WHAT YOU WILL DO
Look below for the line that has "elastic constant C33: 170.5 GPa". Set down the lines from there through the line that has "## Sn₂NbTaY₂ [P4̄m2, No. 115]", exactly as written.

Collected data:
Simulation summary

1. Cd3Zn3Se2Te4 (space group Cm, #8): r²SCAN mean distance from the Se site to its 4 nearest neighbours 2.612 Å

Calculated properties

Compound, Space group, Functional, Result
Ba2NCl, R-3m, r2SCAN+rVV10, K0 47 GPa
beta-Ti(H2PO4)(PO4), -, r2SCAN+rVV10, me* 8.40 m_0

Simulation summary

We ran SevenNet-0 (machine-learned potential) on the (100) surface plane of AgO<sub>6</sub>V<sub>2</sub> (P-1, No. 2) (6.9 Å film) and found that its surface energy is 0.27 J/m2.
We ran r2SCAN on the (10-10) surface of Nb2PdAl3 (P63/mmc) (13.5 Å film) and found that its surface energy is 2.17 J/m2.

Computed values

At the HSE06 on r2SCAN geometries level, an In atom (neighbours O at 2.06, 2.14, 2.21 and 2.63 Å; H at 1.69 Å; nearest metal In at 3.17 Å; 1.69 Å from the defect) at an O vacancy holding two H (charge 0; as two H on metals; the missing O was bonded to 1 In, 1 Ga and 1 Zn; nearest metals Zn at 2.6 Å, In at 2.6 Å, Ga at 2.7 Å, Zn at 2.9 Å and Zn at 3.2 Å) in low-density a-InGaZnO4 (ρ = 5.53 g/cm³) (remark: such values missed their lab check, which had only other elements; a learned potential made the glass) shows a C_Q(¹¹⁵In) of -620 MHz and a η (EFG) of 0.21.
## SrAl6 [P4/mmm]
DFT-PBEsol results
remark: doubtful: the cell is unstable against strain in DFT
elastic constant C11: 101.8 GPa
elastic constant C12: 18.22 GPa
elastic constant C13: 32.21 GPa
elastic constant C33: 170.5 GPa
elastic constant C44: -93.62 GPa

## Ni₄SnS₄ [I4̄2m, No. 121]
PET-OMat-S (machine-learned potential) results
elastic constant C11: 116.6 GPa
elastic constant C12: 72.55 GPa
elastic constant C13: 79.12 GPa
elastic constant C33: 149.7 GPa
elastic constant C44: -92.84 GPa

## Sn₂NbTaY₂ [P4̄m2, No. 115]
DFT-PBEsol results
remark: doubtful: the cell is unstable against strain in DFT
elastic constant C11: 100.7 GPa
elastic constant C12: 130.0 GPa
elastic constant C13: 67.28 GPa
elastic constant C33: 181.2 GPa
elastic constant C44: 50.44 GPa

## Nb₂La₂PbO₉ [I4/mmm, No. 139]
MACE-MPA-0 (machine-learned potential) results
elastic constant C11: 284.1 GPa
elastic constant C12: 63.59 GPa
elastic constant C13: 74.02 GPa
elastic constant C33: 125.3 GPa
elastic constant C44: -157.3 GPa

## SnAgNi₂ [F4̄3m, No. 216]
PET-OMat-S (machine-learned potential) results
elastic constant C11: 115.7 GPa
elastic constant C12: 136.1 GPa
elastic constant C44: 48.74 GPa

## NiPt₂HfGe₂ [P4̄m2, No. 115]
MACE-MPA-0 (machine-learned potential) results
elastic constant C11: 128.9 GPa
elastic constant C12: 119.7 GPa
elastic constant C13: 88.69 GPa
elastic constant C33: 183.2 GPa
elastic constant C44: -39.58 GPa

## MnNi3Pd [I4mm]
MACE-MPA-0 (machine-learned potential) results
elastic constant C11: 145.7 GPa
elastic constant C12: 176.6 GPa
elastic constant C13: 145.0 GPa
elastic constant C33: 205.5 GPa
elastic constant C44: 105.7 GPa

## Mo3Pt2 [P63/mmc]
SevenNet-0 (machine-learned potential) results
remark: doubtful: the cell is unstable against strain in DFT
elastic constant C11: 194.7 GPa
elastic constant C12: 225.1 GPa
elastic constant C13: 184.1 GPa
elastic constant C33: 348.1 GPa
elastic constant C44: 72.22 GPa

## PdNiSn [P4/nmm]
MACE-MPA-0 (machine-learned potential) results
elastic constant C11: 137.0 GPa
elastic constant C12: 126.4 GPa
elastic constant C13: 116.3 GPa
elastic constant C33: 201.8 GPa
elastic constant C44: -15.44 GPa

## PbInPd₄Mn₂ [R3̄m, No. 166]
MACE-MPA-0 (machine-learned potential) results
elastic constant C11: 172.7 GPa
elastic constant C12: 95.78 GPa
elastic constant C13: 78.25 GPa
elastic constant C33: 179.6 GPa
elastic constant C44: 19.98 GPa

## AuScTe₂ [R3̄m, No. 166]
MACE-MPA-0 (machine-learned potential) results
remark: doubtful: the cell is unstable against strain in DFT
elastic constant C11: 75.78 GPa
elastic constant C12: 48.89 GPa
elastic constant C13: 50.69 GPa
elastic constant C33: 77.25 GPa
elastic constant C44: -42.61 GPa

## Li₅Ge [R32, No. 155]
DFT-PBEsol results
remark: doubtful: the cell is unstable against strain in DFT
elastic constant C11: 28.57 GPa
elastic constant C12: 41.75 GPa
elastic constant C13: 5.10 GPa
elastic constant C33: 73.13 GPa
elastic constant C44: 9.78 GPa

Simulation summary

With PBEsol, we obtain for a La dopant on a Ca site in tetragonal Ca2Zn7Al (space group P-4m2, tetragonal) (1 of 8 replaced) a DOS within ~0.4 eV of E_F of 0.441 states/eV per atom. Calculations on a neutral In vacancy (14-fold site) in monoclinic SrAg4In8 (space group C2/m, monoclinic) (26-atom supercell) with MS0 yield a DOS within ~0.4 eV of E_F of 0.334 states/eV per atom. Calculations on Cu substituting for Pd in B19 TiPd (space group Pmma) (1 in 16) with r²SCAN yield a DOS within ~0.4 eV of E_F of 1.066 states/eV per atom. Calculations on Ni substituting for Cu in V3Cu2 (space group I4/mmm) (1 in 10) with HSE06 yield a DOS within ~0.4 eV of E_F of 0.524 states/eV per atom. With vdW-DF-cx, we obtain for Ba2Au3CuAs4 (space group C222) a DOS within ~0.4 eV of E_F of 0.362 states/eV per atom. Calculations on tetragonal VIr8 (space group I4/mmm, tetragonal) with rev-vdW-DF2 yield a DOS within ~0.4 eV of E_F of 0.894 states/eV per atom. Calculations on VMo8 (space group I4/mmm) with TASK yield a DOS within ~0.4 eV of E_F of 0.560 states/eV per atom. With HSE06, we obtain for Heusler Co2FeSi a DOS within ~0.4 eV of E_F of 0.114 states/eV per atom, a spin polarization around the Fermi energy of 99.86 % and a highest spin magnetic moment among all atomic sites of 3.314 μ_B. Experiment gives it an ordered moment of 2.6 μB (L2_1 full Heusler, for Fe, 300 K, XMCD at L2). With LDA, we obtain for trigonal CV2 (space group P-3m1, trigonal) a DOS within ~0.4 eV of E_F of 0.675 states/eV per atom. With r²SCAN, we obtain for a B dopant on an Al site in B2 cobalt aluminide (space group Pm-3m, cubic) (12.5% B-doped) (remark: doubtful: the k-mesh, or the interpolation on it, may be too coarse) a DOS within ~0.4 eV of E_F of 0.457 states/eV per atom. With r²SCAN, we obtain for NiCu2In (space group P4/mmm) a DOS within ~0.4 eV of E_F of 0.432 states/eV per atom. With mBEEF, we obtain for a Ti dopant on a Hf site (16-fold site) in monoclinic HfCr3 (space group C2/m, monoclinic) (1 of 9 replaced) a DOS within ~0.4 eV of E_F of 0.795 states/eV per atom. With HSE03, we obtain for a Zn dopant on a Ga site in monoclinic Sc2Ag3Ga2 (space group C2/m, monoclinic) (1 of 8 replaced) a DOS within ~0.4 eV of E_F of 0.476 states/eV per atom. With r²SCAN, we obtain for a Cu dopant on a Mg site in tetragonal MgNi2In (space group P4/mmm, tetragonal) (1 of 8 replaced) a DOS within ~0.4 eV of E_F of 0.526 states/eV per atom. With PBEsol, we obtain for a 2D form of Ge9S9AsSe8 (near pair) a DOS within ~0.4 eV of E_F of 0.055 states/eV per atom. With rev-vdW-DF2, we obtain for hexagonal NbW3S6Se2 (space group P-6m2, hexagonal) a DOS within ~0.4 eV of E_F of 0.242 states/eV per atom.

First-principles data

Formula  Space group  Method  Result  experiment
In2O2Te  I4/mmm  DFT-r2SCAN  ρ 7.285 g/cm3; mean NN distance 2.422 Å; a-axis lattice constant 3.863 Å; cell length c 11.89 Å; ⟨d⟩ from the In site to its 4 NNs 2.189 Å  -
W6PtAl  Pm-3  DFT-PBE  ρ 17.38 g/cm3; mean NN distance 2.559 Å; a-axis lattice constant 5.021 Å; ⟨d⟩ from the W site to its 14 NNs 2.918 Å  -
Ti4Ge3C  P-43m  DFT (LDA)  ρ 4.473 g/cm3; mean NN distance 2.151 Å; a-axis lattice constant 5.388 Å; average distance from the Ti site to its first coordination shell 1.949 Å  -
alpha-Fe  -  DFT-r2SCAN  ρ 7.783 g/cm3; mean NN distance 2.492 Å; a-axis lattice constant 2.878 Å; ⟨d⟩ from the Fe site to its 8 NNs 2.492 Å  density = 7.9 g/cm³ (99.95% pure), a = 2.87 Å (α)
Hf3SiO8  Pmm2  DFT-PBEsol  ρ 9.058 g/cm3; mean NN distance 1.897 Å; a-axis lattice constant 3.400 Å; b-axis lattice constant 7.042 Å; cell length c 5.295 Å; ⟨d⟩ from the Si site to its 4 NNs 1.777 Å  -
WGeO4  P2/c  DFT-r2SCAN  ρ 6.349 g/cm3; mean NN distance 1.860 Å; a-axis lattice constant 4.767 Å; b-axis lattice constant 7.078 Å; cell length c 4.990 Å; conventional unit-cell parameter β 95.44 °  -
CsCl-type RuSi  Pm-3m  DFT-PBE  ρ 8.470 g/cm3; mean NN distance 2.543 Å; a-axis lattice constant 2.936 Å; ⟨d⟩ from the Si site to its 8 NNs 2.543 Å  density = 8.5 g/cm³ (β, B2), a = 2.9 Å (α, CsCl type)
Ag2AuBi  F-43m  DFT-PBE  ρ 12.16 g/cm3; mean NN distance 3.021 Å; a-axis lattice constant 6.977 Å; ⟨d⟩ from the Ag site to its 8 NNs 3.021 Å  -
ordered Sn0.5Ge0.25Si0.25Se2  Cmm2  DFT (LDA)  ρ 5.547 g/cm3; mean NN distance 2.503 Å; a-axis lattice constant 8.665 Å; b-axis lattice constant 8.712 Å; cell length c 7.693 Å; average distance from the Se site to its first coordination shell 2.574 Å  -
Ga2Sb2SeTe5  Cm  PBE+D3(BJ)  ρ 6.543 g/cm3; mean NN distance 2.804 Å; a-axis lattice constant 19.27 Å; b-axis lattice constant 4.089 Å; cell length c 7.141 Å; conventional unit-cell parameter β 97.12 °  -
InScO3  R-3c  DFT-PBE  ρ 5.416 g/cm3; mean NN distance 2.075 Å; a-axis lattice constant 5.560 Å; cell length c 14.27 Å; ⟨d⟩ from the Sc site to its 6 NNs 2.123 Å  -
Nb2AlCN2  I4mm  DFT-r2SCAN  ρ 6.811 g/cm3; mean NN distance 2.100 Å; a-axis lattice constant 3.057 Å; cell length c 13.19 Å; ⟨d⟩ from the Al site to its 6 NNs 2.120 Å  -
{"formula": "HfTi2NbN4", "sg": "P4mm", "xc": "DFT-PBEsol", "atomic volume [A^3/atom]": 10}
{"formula": "PtAuNi2Si2", "sg": "P3m1", "xc": "DFT-r2SCAN", "average DOS within approximately ±0.2 eV of the Fermi level [states/eV per atom]": 0.368}
{"formula": "Zr2SiN4", "sg": "I-42d", "xc": "PET-OMAD-S+D3(BJ) (machine-learned potential)", "bulk modulus K [GPa]": 186}
{"formula": "SiWO4", "sg": "Cmmm", "xc": "RPBE", "average DOS within approximately ±0.2 eV of the Fermi level [states/eV per atom]": 0.241}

Computed values

We ran r²SCAN on Fe6Cu3PdNi2 [P4/mmm, no. 123] and found that its heat of formation is 0.0 eV/atom.
When CuNbMo14 [Cmmm, no. 65] is calculated with MACE-MPA-0 (machine-learned potential), the lowest zone-center optical phonon frequency (negative if imaginary) is 95.94 cm⁻¹.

EXERCISE RESULT
elastic constant C33: 170.5 GPa
elastic constant C44: -93.62 GPa

## Ni₄SnS₄ [I4̄2m, No. 121]
PET-OMat-S (machine-learned potential) results
elastic constant C11: 116.6 GPa
elastic constant C12: 72.55 GPa
elastic constant C13: 79.12 GPa
elastic constant C33: 149.7 GPa
elastic constant C44: -92.84 GPa

## Sn₂NbTaY₂ [P4̄m2, No. 115]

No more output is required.